Tuesday, June 7, 2016

What Is Fueling Demand For Biafra?

By Chris Enyinnaya  
The word Biafra has been a taboo to successive governments in Nigeria simply because Republic of Biafra was defeated by a coalition of Nigerian Armed Forces and forces deployed by Organisation of African Unity (OAU) to join them in 1970. The first thing the government of General Yakubu Gowon did was to outlaw the word Biafra, and gazetted it; which is why any mention of Biafra got any Nigerian government angry. Yet, the Igbo cannot do away with the word Biafra. Why? Biafra is a spirit. You can kill the body but not the spirit. That is why the word Biafra keeps recurring like a decimal. To the true Igbo man, Biafra means freedom from operation in this country called Nigeria. The Igbo man feels, and events seem to justify it, that he is oppressed in Nigeria nation. The Igbo man believes in fairness and level playing ground in a competitive environment. Like all competitions, it is winner takes all. The corollary is that the Igbo man believes in merit-driven, just and egalitarian society. Nigeria is not providing the Igbo man the platform to freely express himself.
When the University of Nigeria Nsukka (UNN) was established by the Dr.
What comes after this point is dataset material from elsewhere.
[HSE06 on r2SCAN+rVV10 geometries] free-standing (001) slab of polar orthorhombic (Pca21) Hf0.5Zr0.5O2 with 6 cation layers, polar axis c, Hf and Zr in alternate planes, with 1 H2O taken up on each face per 26 Å² cell, faces named by its polarization as cut (remark: not checked against measurements; the film left that phase as it relaxed, and what it became depends on the search; sensitive to the arrangement of H; the k-mesh can miss a band edge): IE (positive polar face) = 7.73 eV, IP on the negative side of the polarization = 7.19 eV, EA of the positively polarized surface = 2.06 eV, depth of the conduction band minimum below the vacuum level of the negative polar face = 1.51 eV, calculated bandgap energy (counting any surface states) = 5.7 eV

Nnamdi Azikiwe-led Eastern Nigerian government in 1960, it was widely criticised as a glorified secondary school when compared to the University College Ibadan, which was actually University of London, Ibadan Campus which was established in 1948. UNN was awarding her own certificates to pioneer graduates in 1963, when University of Ibadan, established was still awarding the certificate of University of London.
Because the Nigerian nation is denying Igbo man merit in the scheme of things, and in the right sense of the word, Igbo man feels short-changed with Federal Government policies like federal character, state of origin, catchment area, and equality of states principle applied in admission to Federal Government owned secondary schools and tertiary institutions. That was why my daughter, born in Lagos and classified as an indigene of Abia State with a higher cut off mark than Lagos State (72% post JAMB) was denied admission to read Economics at the University of Lagos whereas her classmate from Ogun State that scored 65% was offered admission.
 The irony here is that my daughter was born in Lagos like her classmate. But when it comes to admission to Federal government college or university, she is classed as indigene of Abia State where my father comes from, and get knocked out by higher Abia cut-off mark being classed as an educationally advantaged state instead of Lagos State which at the time was lower.